This project implements a machine learning model to classify SMS messages as either "spam" or "ham" (non-spam). It leverages natural language processing (NLP) techniques and the Multinomial Naive Bayes classifier for accurate classification.
The SMS spam dataset used in this project contains text messages labeled as "spam" or "ham". It was sourced from https://www.kaggle.com/datasets/uciml/sms-spam-collection-dataset.
-
Data Preprocessing: i. Text cleaning: Lowercasing, punctuation removal. ii. Tokenization and removal of stopwords. iii. Stemming using Porter stemming algorithm.
-
Feature Engineering: i. TF-IDF vectorization: Converting text data into numerical features.
-
Model Selection and Training: Utilized Multinomial Naive Bayes classifier for its suitability in text classification tasks. Trained the model on a labeled dataset.
-
Model Evaluation: Evaluated performance using metrics such as precision, recall, and F1-score. Visualized results with a confusion matrix.
-
Hyperparameter Tuning: Used GridSearchCV for optimizing model parameters like alpha for better accuracy.
-
Deployment and Usage: Saved the trained model and TF-IDF vectorizer for future predictions on new SMS messages.

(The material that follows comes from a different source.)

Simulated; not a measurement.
{"formula": "BiTa3O9", "space_group": "P2_1/m", "property": "Seebeck coefficient against doping and temperature", "of": {"carriers": "electrons"}, "method": {"name": "Boltzmann equation at a constant relaxation time, on r²SCAN's bands with spin–orbit coupling", "program": "The DFT code and BoltzTraP2 26.3.1", "known_error": "In our only tests with gaps over 1 eV in r²SCAN, on three oxides and TiCoSb, whose gaps reach 2.2 eV, it fell short of all 14 measured coefficients, typically by a third."}, "notes": ["BoltzTraP2 interpolated the bands from 205 k-points that symmetry leaves distinct, and misses further points near the edges by about 2 meV.", "Each mass is that of one parabolic band with as many electrons and the same conductivity or Seebeck coefficient.", "The values without an axis are for grains of all orientations side by side. In so low a symmetry the axes are the conductivity's principal ones, which are found anew at each doping and temperature.", "While one sign of carrier conducts, the coefficient depends on how the relaxation time changes with energy, and not on its length. The second set of values has scattering in proportion to the density of states, which in doped crystals missed measurements by more, nearly always falling short, and sometimes had the wrong sign.", "Doping only moves the Fermi level in the static crystal's bands, which is crude at 10²¹ per cm³. Phonon drag and polarons are left out, and whether the crystal can be so doped or so heated isn't calculated.", "The remaining notes are on the crystal's structure and ground state.", "With spin–orbit coupling a gap in r²SCAN is usually too narrow, so it needn't be nearer the real one than the gap without."], "caution": "Some of these results are doubtful; see the notes after them.", "structure": {"cell": {"a": 5.393, "b": 7.545, "c": 8.25, "beta": 92.55}, "sites": [["Bi", "2e", 0.0409, 0.25, 0.438], ["Ta", "2a", 0, 0, 0], ["Ta", "4f", 0.4729, 0.0062, 0.6995], ["O", "2e", 0.087, 0.25, 0.9838], ["O", "2e", 0.3518, 0.25, 0.6601], ["O", "2e", 0.435, 0.25, 0.3122], ["O", "4f", 0.1573, 0.5563, 0.789], ["O", "4f", 0.2664, 0.537, 0.4681], ["O", "4f", 0.3176, 0.55, 0.1228]], "relaxed_in": "r²SCAN", "starting_structure": "a calculated one from the Alexandria database"}, "values": {"net_doping_per_cm3": [1e+18, 1e+19, 1e+20, 1e+21], "seebeck_coefficient_microvolt_per_K": {"300 K": [-636, -439, -254, -111], "600 K": [-750, -552, -355, -168], "900 K": [-794, -596, -398, -203]}, "seebeck_coefficient_with_scattering_by_density_of_states_microvolt_per_K": {"300 K": [-518, -322, -138, -2], "600 K": [-656, -458, -262, -89], "900 K": [-730, -532, -335, -154]}, "seebeck_coefficient_by_axis_microvolt_per_K": {"best conducting": {"300 K": [-635, -438, -254, -105], "600 K": [-740, -542, -345, -154], "900 K": [-777, -579, -380, -183]}, "second": {"300 K": [-630, -433, -246, -102], "600 K": [-750, -552, -356, -172], "900 K": [-810, -612, -414, -224]}, "third": {"300 K": [-646, -449, -265, -129], "600 K": [-763, -565, -368, -181], "900 K": [-798, -600, -402, -205]}}, "conductivity_over_relaxation_time_1e18_per_ohm_m_s": {"300 K": [0.011, 0.1, 0.96, 6.1], "600 K": [0.0051, 0.051, 0.49, 4.0], "900 K": [0.0035, 0.035, 0.34, 3.0]}, "conductivity_over_relaxation_time_by_axis_1e18_per_ohm_m_s": {"best conducting": {"300 K": [0.013, 0.13, 1.2, 7.7], "600 K": [0.006, 0.06, 0.58, 4.7], "900 K": [0.0039, 0.039, 0.38, 3.3]}, "second": {"300 K": [0.011, 0.1, 0.96, 5.6], "600 K": [0.0049, 0.049, 0.47, 3.8], "900 K": [0.0035, 0.035, 0.34, 3.1]}, "third": {"300 K": [0.0081, 0.08, 0.74, 4.9], "600 K": [0.0043, 0.043, 0.42, 3.6], "900 K": [0.0031, 0.031, 0.31, 2.8]}}, "fermi_level_above_the_conduction_band_bottom_eV": {"300 K": [-0.12, -0.06, 0.0, 0.08], "600 K": [-0.33, -0.21, -0.09, 0.04], "900 K": [-0.56, -0.38, -0.21, -0.02]}, "conductivity_mass_in_electron_masses": {"300 K": [2.7, 2.7, 2.9, 4.6], "600 K": [5.6, 5.6, 5.7, 7.0], "900 K": [8.1, 8.1, 8.2, 9.2]}, "seebeck_mass_in_electron_masses": {"300 K": [3.0, 3.0, 3.3, 4.1], "600 K": [3.6, 3.6, 3.7, 3.6], "900 K": [3.4, 3.4, 3.4, 3.3]}, "highest_power_factor_over_relaxation_time_1e10_W_per_m_K2_s": {"300 K": 8.2, "600 K": 11, "900 K": 13}, "doping_at_that_power_factor_per_cm3": {"300 K": 5e+20, "600 K": 8e+20, "900 K": 1e+21}, "seebeck_coefficient_at_that_power_factor_microvolt_per_K": {"300 K": -151, "600 K": -186, "900 K": -203}, "gap_of_these_bands_eV": 3.22}, "ground_state": {"method": "r²SCAN", "program": "dft", "energy_above_hull_meV_per_atom": 11, "magnetic_order": "none"}, "notes_on_the_results": {"notes": ["The bands have a gap of 3.22 eV, against a gap of 3.42 eV without spin–orbit coupling.", "Within 0.3 eV of their bottom, the conduction bands have minima at the zone-boundary point k = (0.5, 0, 0) (one valley), at the zone-boundary point k = (0, 0, 0.5) (one valley, 0.02 eV higher) and at the zone-boundary point k = (0.5, 0.5, 0) (one valley, 0.10 eV higher). Here k is in the reciprocal axes of the conventional cell. Valleys with a barrier of under 15 meV between them count as one.", "The highest power factor is sought among the dopings of 10¹⁷ to 10²¹ per cm³ that give the coefficient the carriers' own sign, and leave the Fermi level within 0.5 eV of the gap. At 900 K it is still rising at one of those limits.", "The remaining notes are on the crystal's structure and ground state.", "Without spin–orbit coupling, a wide gap in r²SCAN of an oxide of Bi is typically within about 10% of the measured edge of absorption."]}, "run_times": {"this_property": ["r²SCAN+SOC single point with band energies, 4 runs (26 atoms, 24 k-points): from 19 s (bands at 12 k-points) to 72 s (bands at 92 k-points) on 16 vCPUs (AMD EPYC), summing to 3.1 min.", "BoltzTraP2, band interpolation and Boltzmann transport (26 atoms, 19 bands, 205 irreducible k-points): 8 s on 4 vCPUs (AMD EPYC).", "BoltzTraP2, band interpolation and search for valleys (26 atoms, 19 bands, 205 irreducible k-points): 3 s on 4 vCPUs (AMD EPYC).", "Together these used 51 vCPU-minutes."]}}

- Z_Rock_ML_Internship_Project_1.ipynb: Jupyter notebook containing the entire project code and detailed explanations.
- spam.csv: Dataset used for training and testing the model.
- requirements.txt: List of Python dependencies required to run the project.
- spam_detection_model.pkl: Serialized Multinomial Naive Bayes classifier trained to classify SMS messages as 'spam' or 'ham'.
- tfidf_vectorizer.pkl: Serialized TF-IDF (Term Frequency-Inverse Document Frequency) vectorizer used to transform text data into numerical features for SMS spam detection.
Clone the repository using the following commands:
- git clone https://github.com/milap573/Zrock-internship-2024-Project1.git
- cd Zrock-internship-2024-Project1
pip install -r requirements.txt